WORK REQUIRED: Some lines in the material below hold the word "CPUs". Copy all of them.

PROVIDED ENTRIES:
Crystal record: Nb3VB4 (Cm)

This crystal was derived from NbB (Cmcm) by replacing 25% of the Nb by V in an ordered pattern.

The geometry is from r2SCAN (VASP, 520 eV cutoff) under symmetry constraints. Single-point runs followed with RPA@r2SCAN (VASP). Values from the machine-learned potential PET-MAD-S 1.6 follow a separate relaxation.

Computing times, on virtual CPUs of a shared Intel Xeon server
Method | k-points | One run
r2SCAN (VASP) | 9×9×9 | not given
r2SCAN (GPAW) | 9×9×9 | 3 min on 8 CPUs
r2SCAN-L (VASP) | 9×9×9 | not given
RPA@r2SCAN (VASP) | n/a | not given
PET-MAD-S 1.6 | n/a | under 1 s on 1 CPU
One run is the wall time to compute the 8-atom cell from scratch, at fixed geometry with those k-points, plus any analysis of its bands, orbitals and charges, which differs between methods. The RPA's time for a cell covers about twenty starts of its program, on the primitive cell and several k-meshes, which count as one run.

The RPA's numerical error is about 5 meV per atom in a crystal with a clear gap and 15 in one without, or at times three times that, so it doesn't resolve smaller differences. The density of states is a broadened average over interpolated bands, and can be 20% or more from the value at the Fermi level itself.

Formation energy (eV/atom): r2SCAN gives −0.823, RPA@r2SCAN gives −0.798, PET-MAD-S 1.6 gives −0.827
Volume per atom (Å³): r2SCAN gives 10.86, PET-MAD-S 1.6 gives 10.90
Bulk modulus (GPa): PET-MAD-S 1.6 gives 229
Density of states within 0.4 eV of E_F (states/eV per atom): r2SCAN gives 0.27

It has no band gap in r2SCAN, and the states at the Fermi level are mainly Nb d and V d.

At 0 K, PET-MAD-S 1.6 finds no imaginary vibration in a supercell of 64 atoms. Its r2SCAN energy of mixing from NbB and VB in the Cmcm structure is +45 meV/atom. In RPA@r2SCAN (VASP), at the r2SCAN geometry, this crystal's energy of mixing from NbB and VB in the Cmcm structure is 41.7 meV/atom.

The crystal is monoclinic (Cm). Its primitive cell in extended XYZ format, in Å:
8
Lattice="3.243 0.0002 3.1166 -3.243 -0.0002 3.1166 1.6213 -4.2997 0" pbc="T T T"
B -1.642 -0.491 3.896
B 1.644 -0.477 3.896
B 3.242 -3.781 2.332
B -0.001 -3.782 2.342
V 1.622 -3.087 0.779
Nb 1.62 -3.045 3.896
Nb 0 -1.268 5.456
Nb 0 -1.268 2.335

--

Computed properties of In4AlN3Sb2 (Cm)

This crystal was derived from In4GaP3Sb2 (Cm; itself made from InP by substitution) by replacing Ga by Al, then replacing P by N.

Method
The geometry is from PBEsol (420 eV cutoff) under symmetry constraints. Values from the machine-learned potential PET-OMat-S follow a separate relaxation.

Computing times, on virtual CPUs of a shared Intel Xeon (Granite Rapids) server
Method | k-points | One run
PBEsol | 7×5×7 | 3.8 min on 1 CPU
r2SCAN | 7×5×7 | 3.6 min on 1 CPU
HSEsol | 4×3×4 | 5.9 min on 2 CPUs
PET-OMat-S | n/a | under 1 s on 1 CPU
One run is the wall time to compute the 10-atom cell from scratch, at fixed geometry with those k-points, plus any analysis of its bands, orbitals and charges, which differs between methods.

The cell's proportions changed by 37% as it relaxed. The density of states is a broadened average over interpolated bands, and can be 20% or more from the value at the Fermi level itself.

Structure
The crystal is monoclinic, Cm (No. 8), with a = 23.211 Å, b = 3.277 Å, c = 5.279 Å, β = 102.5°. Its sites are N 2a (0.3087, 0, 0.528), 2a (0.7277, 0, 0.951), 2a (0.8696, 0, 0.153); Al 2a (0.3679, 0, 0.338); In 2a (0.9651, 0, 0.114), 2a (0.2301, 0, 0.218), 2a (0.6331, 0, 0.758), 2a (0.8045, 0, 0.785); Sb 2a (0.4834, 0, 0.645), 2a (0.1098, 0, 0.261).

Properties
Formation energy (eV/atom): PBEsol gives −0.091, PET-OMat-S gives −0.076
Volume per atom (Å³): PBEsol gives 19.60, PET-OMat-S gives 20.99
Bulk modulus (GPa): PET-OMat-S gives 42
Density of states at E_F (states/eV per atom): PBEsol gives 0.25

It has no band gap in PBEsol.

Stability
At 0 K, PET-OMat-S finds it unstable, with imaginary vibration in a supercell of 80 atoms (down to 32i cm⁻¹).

* * *

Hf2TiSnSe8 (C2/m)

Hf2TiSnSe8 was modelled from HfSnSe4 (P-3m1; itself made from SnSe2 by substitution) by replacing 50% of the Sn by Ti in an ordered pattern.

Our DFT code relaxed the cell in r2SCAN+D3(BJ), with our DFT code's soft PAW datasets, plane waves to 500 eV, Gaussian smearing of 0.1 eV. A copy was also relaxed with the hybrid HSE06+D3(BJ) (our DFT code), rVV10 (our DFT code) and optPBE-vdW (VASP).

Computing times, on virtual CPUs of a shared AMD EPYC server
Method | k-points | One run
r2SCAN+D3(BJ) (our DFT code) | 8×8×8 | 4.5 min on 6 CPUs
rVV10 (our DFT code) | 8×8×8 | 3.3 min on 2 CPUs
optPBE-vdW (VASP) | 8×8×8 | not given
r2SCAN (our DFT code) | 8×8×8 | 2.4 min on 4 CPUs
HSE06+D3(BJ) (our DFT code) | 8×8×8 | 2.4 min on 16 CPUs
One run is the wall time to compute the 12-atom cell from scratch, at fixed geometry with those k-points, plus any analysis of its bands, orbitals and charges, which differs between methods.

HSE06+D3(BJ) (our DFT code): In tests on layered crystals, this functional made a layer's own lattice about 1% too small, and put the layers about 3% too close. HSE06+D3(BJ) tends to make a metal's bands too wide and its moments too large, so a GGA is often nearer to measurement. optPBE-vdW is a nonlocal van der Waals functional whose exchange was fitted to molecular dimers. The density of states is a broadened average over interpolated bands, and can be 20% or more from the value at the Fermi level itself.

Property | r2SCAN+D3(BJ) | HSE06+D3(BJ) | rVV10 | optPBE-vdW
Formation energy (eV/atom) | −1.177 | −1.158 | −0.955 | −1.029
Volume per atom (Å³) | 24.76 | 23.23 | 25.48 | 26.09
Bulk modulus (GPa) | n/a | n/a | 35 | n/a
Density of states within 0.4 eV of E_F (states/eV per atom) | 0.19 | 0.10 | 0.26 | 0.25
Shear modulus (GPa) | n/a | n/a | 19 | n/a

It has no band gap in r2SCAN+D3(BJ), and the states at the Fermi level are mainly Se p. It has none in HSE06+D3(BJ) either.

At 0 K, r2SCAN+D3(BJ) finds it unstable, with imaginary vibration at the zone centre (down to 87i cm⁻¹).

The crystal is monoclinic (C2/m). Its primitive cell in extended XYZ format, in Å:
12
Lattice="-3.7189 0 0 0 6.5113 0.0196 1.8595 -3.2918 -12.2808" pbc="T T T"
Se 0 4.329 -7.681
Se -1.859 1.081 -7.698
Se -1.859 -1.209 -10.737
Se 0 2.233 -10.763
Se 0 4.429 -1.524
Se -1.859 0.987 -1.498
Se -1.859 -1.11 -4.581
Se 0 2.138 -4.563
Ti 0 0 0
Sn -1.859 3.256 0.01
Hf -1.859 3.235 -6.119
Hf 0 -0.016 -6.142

REPLY:
Computing times, on virtual CPUs of a shared Intel Xeon server
r2SCAN (GPAW) | 9×9×9 | 3 min on 8 CPUs
Computing times, on virtual CPUs of a shared Intel Xeon (Granite Rapids) server
HSEsol | 4×3×4 | 5.9 min on 2 CPUs
Computing times, on virtual CPUs of a shared AMD EPYC server
r2SCAN+D3(BJ) (our DFT code) | 8×8×8 | 4.5 min on 6 CPUs
rVV10 (our DFT code) | 8×8×8 | 3.3 min on 2 CPUs
r2SCAN (our DFT code) | 8×8×8 | 2.4 min on 4 CPUs
HSE06+D3(BJ) (our DFT code) | 8×8×8 | 2.4 min on 16 CPUs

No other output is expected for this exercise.